There are two things to note, the TDP/performance ratios are about the same and the price/performance is 3 times better for the Atom. Presumably, the Atom is low cost because it is easier to manufacture and is produced in more volume than the Xeon processors. Low power laptops, “pads”, routers, set-up boxes, low-end NAS boxes, and other appliances represent huge volumes for processors like the Atom. (The AMD Bobcat, VIA Nano, Qualcom Snapdragon, and ARM A-15 are a few other low power designs).
The second thing to note is the similarity in the TDP/performance ratios. My guess is that most low power processors will be in this range. This means there is no real secret sauce in the low power designs. There can be better efficiency, however, like the ARM processors, because they don’t need to devote transistors to legacy x86 support. Thus, the advantage with “wimpy cores” is probably a better price to performance ratio. If your application is scalable, you may be able to take advantage of this trend.
With this in mind, Urs Hölzle is proposing that for Google work loads the “brawny” Xeons are better then the “wimpy” Atoms. His argument is based on the need to parallelize code on the wimpy cores at the thread level (inside the box) to achieve a comparable response time. The brawny cores are fast enough that they only need to be parallelized at the request level (outside the box). His conclusion is that the extra programming overhead needed for wimpy cores will negate any of the cost savings. He also mentions some scheduling issues and the need for more hardware (fans, power supplies, cases etc.) for wimpy cores.
I certainly believe Urs knows what is best for Google and at the same time remind everyone of a few lessons learned from the house of parallel. First, coding for parallel is indeed expensive, so do it right the first time and plan for the future. This task is tricky. You want to make sure you have scalable code, not just code that works today. There may also be better non-procedural approaches to parallelism (i.e. functional languages). There is a premium price for parallel programming and it may be possible to make programmers more productive with higher level tools.
Second, as he mentions, Amdahl’s law will often trump any lofty dreams. Experience in HPC has shown that the parallel portion of a program often increases as either the data set gets larger or the amount of parallel processing gets larger. Thus, even the brawny cores may need to be parallel at some point. One should not count on increased clock rates to save the day. This remedy may have worked in the past, but increased speeds are going to be a slow in coming, which is why we are having this discussion.
And finally, once the important things are parallel and portable (which may not always be possible by the way) you open yourself up to more flexibility in execution. For instance, MPI codes will run on both clusters and SMP systems. Optimization is another issue, but it is far easier to optimize when you have a working baseline. At some point, even adding cache coherent (SMP) cores is going to hit the wall and parallel designs are going to be the only way to increase performance. Those that plan for a “cluster centric” design will be well rewarded.

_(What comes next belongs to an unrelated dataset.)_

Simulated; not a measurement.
{"formula": "PbFe2PaO8", "space_group": "I-4m2", "property": "plasma frequency and Fermi velocity", "method": {"name": "r²SCAN+U (U = 2.5 eV on Fe)", "program": "The DFT code and BoltzTraP2 26.3.1", "known_error": "In our tests on 28 metals, its plasma frequencies missed the measured ones by 13% in the median and were mostly too high, most of all in the magnets Fe and FeSn, at 1.7 and 2.6 times the measured."}, "notes": ["BoltzTraP2 interpolated the bands from 349 irreducible k-points. The sums over the Fermi surface are at 300 K, without spin–orbit coupling. The plasma frequency is Drude's, unscreened. All electrons are taken to have one mean free path λ, which isn't calculated. Correlations that make electrons heavier are left out.", "In reality an actinide's 5f bands are much changed by spin–orbit coupling and by correlation, which are left out, so these figures are only a rough guide wherever those bands reach the Fermi level.", "These figures depend on the U, and this method can leave a real Mott insulator metallic.", "These are the figures of the magnetic order that is given, and can change much with that order.", "The remaining notes are on the crystal's structure and ground state.", "Few compounds of Pa have been made, so a missing competing phase is likelier than usual.", "r²SCAN+U can choose the wrong magnetic order, or give one to a crystal that really has none."], "caution": "The crystal's structure or ground state is in some doubt; see the notes after the results.", "structure": {"cell": {"a": 6.847, "c": 6.768}, "sites": [["Pb", "2a", 0, 0, 0], ["Fe", "2b", 0, 0, 0.5], ["Fe", "2c", 0, 0.5, 0.25], ["Pa", "2d", 0, 0.5, 0.75], ["O", "8i", 0.1908, 0, 0.3109], ["O", "8i", 0.3128, 0, 0.9446]], "relaxed_in": "r²SCAN+U (U = 2.5 eV on Fe)", "starting_structure": "a calculated one from the Alexandria database"}, "values": {"plasma_frequency_eV": 2.05, "rms_fermi_velocity_1e5_m_per_s": 2.37, "resistivity_times_mean_free_path_1e-16_ohm_m2": 30.9, "lowest_plasma_frequency_eV": 0.95, "highest_plasma_frequency_eV": 2.42, "resistivity_times_mean_free_path_along_best_axis_1e-16_ohm_m2": 22.9, "resistivity_times_mean_free_path_along_worst_axis_1e-16_ohm_m2": 102, "spin_polarisation_of_current_percent": -33}, "ground_state": {"method": "r²SCAN+U", "program": "dft", "energy_above_hull_meV_per_atom": 181, "magnetic_order": "ferrimagnetic"}, "notes_on_the_results": {"notes": ["The plasma frequency is 2.42 eV in the ab plane and 0.95 along c, with a root mean square of 2.05.", "The resistivity times λ is 22.9 × 10⁻¹⁶ Ω m² in the ab plane and 102 along c, with a harmonic mean of 30.9.", "The mean plasma frequency is 1.19 eV for the majority spin and 1.67 eV for the minority spin, which add in squares. In these sums the two spins have 0.20 and 0.18 states per eV and atom, with root-mean-square velocities of 1.88 and 2.82 × 10⁵ m/s. With one relaxation time, the current's spin polarisation is 33%, in favour of the minority spin.", "The remaining notes are on the crystal's structure and ground state.", "Its opposed Fe moments are equal, as in an antiferromagnet, and it counts as ferrimagnetic only because no symmetry relates their sites.", "The ground state's Fermi level lies about 0.5 eV below a gap of about 0.4 eV, with 1 hole between them for every 12 atoms.", "The crystal comes out as a metal with its U, which suits insulators: a U favours moments, and an order of charges or orbitals that would open a gap can be missed."]}, "run_times": {"this_property": ["r²SCAN+U single point with band energies, 5 runs (12 atoms, 500 k-points, spin-polarised): from 35 s (bands at 59 k-points) to 85 s (bands at 349 k-points) on 16 vCPUs (Intel Xeon), summing to 5.1 min.", "BoltzTraP2, band interpolation and Boltzmann transport, 3 runs (12 atoms, 4 bands): from 2 s (59 irreducible k-points) to 3 s (349 irreducible k-points) on 4 vCPUs (AMD EPYC), summing to 7 s.", "Together these used 82 vCPU-minutes."]}}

The lesson for today — the future is parallel, get used to it. The HPC community has been living and working with parallel clusters for more than a decade. While number crunching may not be on everyone’s list, the mass market lessons of the high end always head downstream. As the pioneers of this new parallel world, it has been our job is to weave the common into the exceptional. Based on the success of the HPC market, I am sure others will follow.